May 13, 2000
.According to the divine plan, "a woman clothed with the sun" (Rv 12: 1) came down from heaven to this earth to visit the privileged children of the Father. She speaks to them with a mother's voice and heart: she asks them to offer themselves as victims of reparation, saying that she was ready to lead them safely to God. And behold, they see a light shining from her maternal hands which penetrates them inwardly, so that they feel immersed in God just as - they explain - a person sees himself in a mirror.
Later Francisco, one of the three privileged children, exclaimed: "We were burning in that light which is God and we were not consumed. What is God like? It is impossible to say. In fact we will never be able to tell people". God: a light that burns without consuming. Moses had the same experience when he saw God in the burning bush; he heard God say that he was concerned about the slavery of his people and had decided to deliver them through him: "I will be with you" (cf. Ex 3: 2-12). Those who welcome this presence become the dwelling-place and, consequently, a "burning bush" of the Most High. . . .
A transformation takes place in his life, one we could call radical: a transformation certainly uncommon for children of his age. He devotes himself to an intense spiritual life, expressed in assiduous and fervent prayer, and attains a true form of mystical union with the Lord. This spurs him to a progressive purification of the spirit through the renunciation of his own pleasures and even of innocent childhood games.
Francisco bore without complaining the great sufferings caused by the illness from which he died. It all seemed to him so little to console Jesus: he died with a smile on his lips. Little Francisco had a great desire to atone for the offences of sinners by striving to be good and by offering his sacrifices and prayers. The life of Jacinta, his younger sister by almost two years, was motivated by these same sentiments. . . .
The message of Fátima is a call to conversion, alerting humanity to have nothing to do with the "dragon" whose "tail swept down a third of the stars of heaven, and cast them to the earth" (Rv 12: 4). Man's final goal is heaven, his true home, where the heavenly Father awaits everyone with his merciful love.
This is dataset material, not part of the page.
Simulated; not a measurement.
{"formula": "SrAg3In3", "space_group": "Pmmn", "property": "orbital make-up of the electronic states", "method": {"name": "r²SCAN, with Löwdin's projections of the states", "program": "our DFT code", "known_error": "In our tests on 61 crystals, our DFT code and VASP agreed within 0.05 eV on a centre and 1 point on a share nine times in ten, but another choice of orbitals often changes a share by 10 to 60% of itself, and typically moves a centre by 0.1 eV, or by 0.3 for an early metal's d and 0.7 for a metal's p."}, "notes": ["Our DFT code projects the states on free atoms' orbitals, made orthogonal by Löwdin's method, and our own script averages over energy, so counts and shares are approximate.", "A shell's centre is the mean energy of the middle 80% of its filled states, over all its element's atoms, and its marks are the means around their 10% and 90% points. Its count includes its share of the bonds, so a formally empty shell has one too.", "Energies are from the Fermi level, and states are counted down to −12 eV, or −17 for In 5s and In 5p. A shell may have gaps between its marks, so its centre is a mean and needn't be a level. Weight in a distant band can pull a mark far out, and the centre too.", "Densities of states are of both spins, and are converged to about 5%, except beside narrow peaks and in dips. Those at the Fermi level are averaged over about 0.1 eV, so beside a steep edge they take in its tail.", "The rest of the states lies in shells that aren't named, such as most elements' outer s, or in no orbital, as between the atoms. Most metals' empty p shells aren't projected on, so their neighbours' counts and shares take in part of that weight.", "The empty d shell of Sr is projected on for the shares, and not for the counts.", "The d shell of Sr is wide enough to take in part of the neighbours' states, so its weight at the Fermi level can be too high.", "These states are calculated without spin–orbit coupling, which would split In 5p."], "structure": {"origin_choice": 2, "cell": {"a": 4.664, "b": 7.763, "c": 9.196}, "sites": [["Sr", "2a", 0.25, 0.25, 0.2427], ["Ag", "2b", 0.25, 0.75, 0.4495], ["Ag", "4e", 0.25, 0.0322, 0.9187], ["In", "2b", 0.25, 0.75, 0.1284], ["In", "4e", 0.25, 0.0542, 0.6174]], "relaxed_in": "r²SCAN", "starting_structure": "a calculated one from the Open Quantum Materials Database"}, "values": {"filled_shells": {"Ag 4d": {"electrons_per_atom": 9.8, "centre_eV": -5.17, "lower_mark_eV": -5.9, "upper_mark_eV": -4.2}, "In 5s": {"electrons_per_atom": 1.4, "centre_eV": -5.44, "lower_mark_eV": -8.1, "upper_mark_eV": -1.4}, "In 5p": {"electrons_per_atom": 2.4, "centre_eV": -2.67, "lower_mark_eV": -6.4, "upper_mark_eV": -0.4}}, "states_at_the_fermi_level_per_eV_per_atom": 0.32, "mean_states_per_eV_per_atom_in_ranges_from_the_fermi_level": {"−1.5 to 0 eV": 0.4, "−0.3 to 0 eV": 0.36, "0 to 0.3 eV": 0.3, "0 to 1.5 eV": 0.32}, "shares_at_the_fermi_level_percent": {"In 5p": 54, "Sr 4d": 17, "In 5s": 9, "Ag 4d": 6, "the rest": 14}, "states_at_the_fermi_level_per_eV_per_atom_of_its_element": {"Sr 4d": 0.38, "Ag 4d": 0.045, "In 5s": 0.07, "In 5p": 0.41}}, "ground_state": {"method": "r²SCAN", "program": "our DFT code", "energy_above_hull_meV_per_atom": 12, "magnetic_order": "none"}, "notes_on_the_results": {"notes": ["Within 1.5 eV of the Fermi level the density of states, per eV and atom and averaged over about 0.1 eV, is highest (0.44) at −1.15 eV. Within 1.5 eV of the Fermi level it is lowest (0.26) at the upper end of that range."]}, "run_times": {"this_property": ["Our DFT code, r²SCAN single point with density of states, 2 runs (14 atoms, 160 k-points, 882-point k-mesh for the density of states): 42 to 59 s each on 16 vCPUs (AMD EPYC).", "Of these, the runs added for the analysis of the shells (methods run: r²SCAN) used 16 vCPU-minutes.", "Of these, the runs added for the analysis of the Fermi level (methods run: r²SCAN) used 11 vCPU-minutes.", "A calculation may also rest on runs that weren't added for it."]}}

God does not want anyone to be lost; that is why 2,000 years ago he sent his Son to earth, "to seek and to save the lost" (Lk 19: 10). And he saved us by his death on the cross. Let no one empty that Cross of its power! Jesus died and rose from the dead to be "the first-born among many brethren" (Rom 8: 29).
In her motherly concern, the Blessed Virgin came here to Fátima to ask men and women "to stop offending God, Our Lord, who is already very offended". It is a mother's sorrow that compels her to speak; the destiny of her children is at stake. For this reason she asks the little shepherds: "Pray, pray much and make sacrifices for sinners; many souls go to hell because they have no one to pray and make sacrifices for them."
Little Jacinta felt and personally experienced Our Lady's anguish, offering herself heroically as a victim for sinners. One day, when she and Francisco had already contracted the illness that forced them to bed, the Virgin Mary came to visit them at home, as the little one recounts: "Our Lady came to see us and said that soon she would come and take Francisco to heaven. And she asked me if I still wanted to convert more sinners. I told her yes". And when the time came for Francisco to leave, the little girl tells him: "Give my greetings to Our Lord and to Our Lady and tell them that I am enduring everything they want for the conversion of sinners". Jacinta had been so deeply moved by the vision of hell during the apparition of 13 July that no mortification or penance seemed too great to save sinners.
She could well exclaim with St Paul: "I rejoice in my sufferings for your sake, and in my flesh I complete what is lacking in Christ's afflictions for the sake of his body, that is, the Church" (Col 1: 24). Last Sunday at the Colosseum in Rome, we commemorated the many witnesses to the faith in the 20th century, recalling the tribulations they suffered through the significant testimonies they left us. An innumerable cloud of courageous witnesses to the faith have left us a precious heritage which must live on in the third millennium. Here in Fátima, where these times of tribulation were foretold and Our Lady asked for prayer and penance to shorten them, I would like today to thank heaven for the powerful witness shown in all those lives. And once again I would like to celebrate the Lord's goodness to me when I was saved from death after being gravely wounded on 13 May 1981. I also express my gratitude to Bl. Jacinta for the sacrifices and prayers offered for the Holy Father, whom she saw suffering greatly.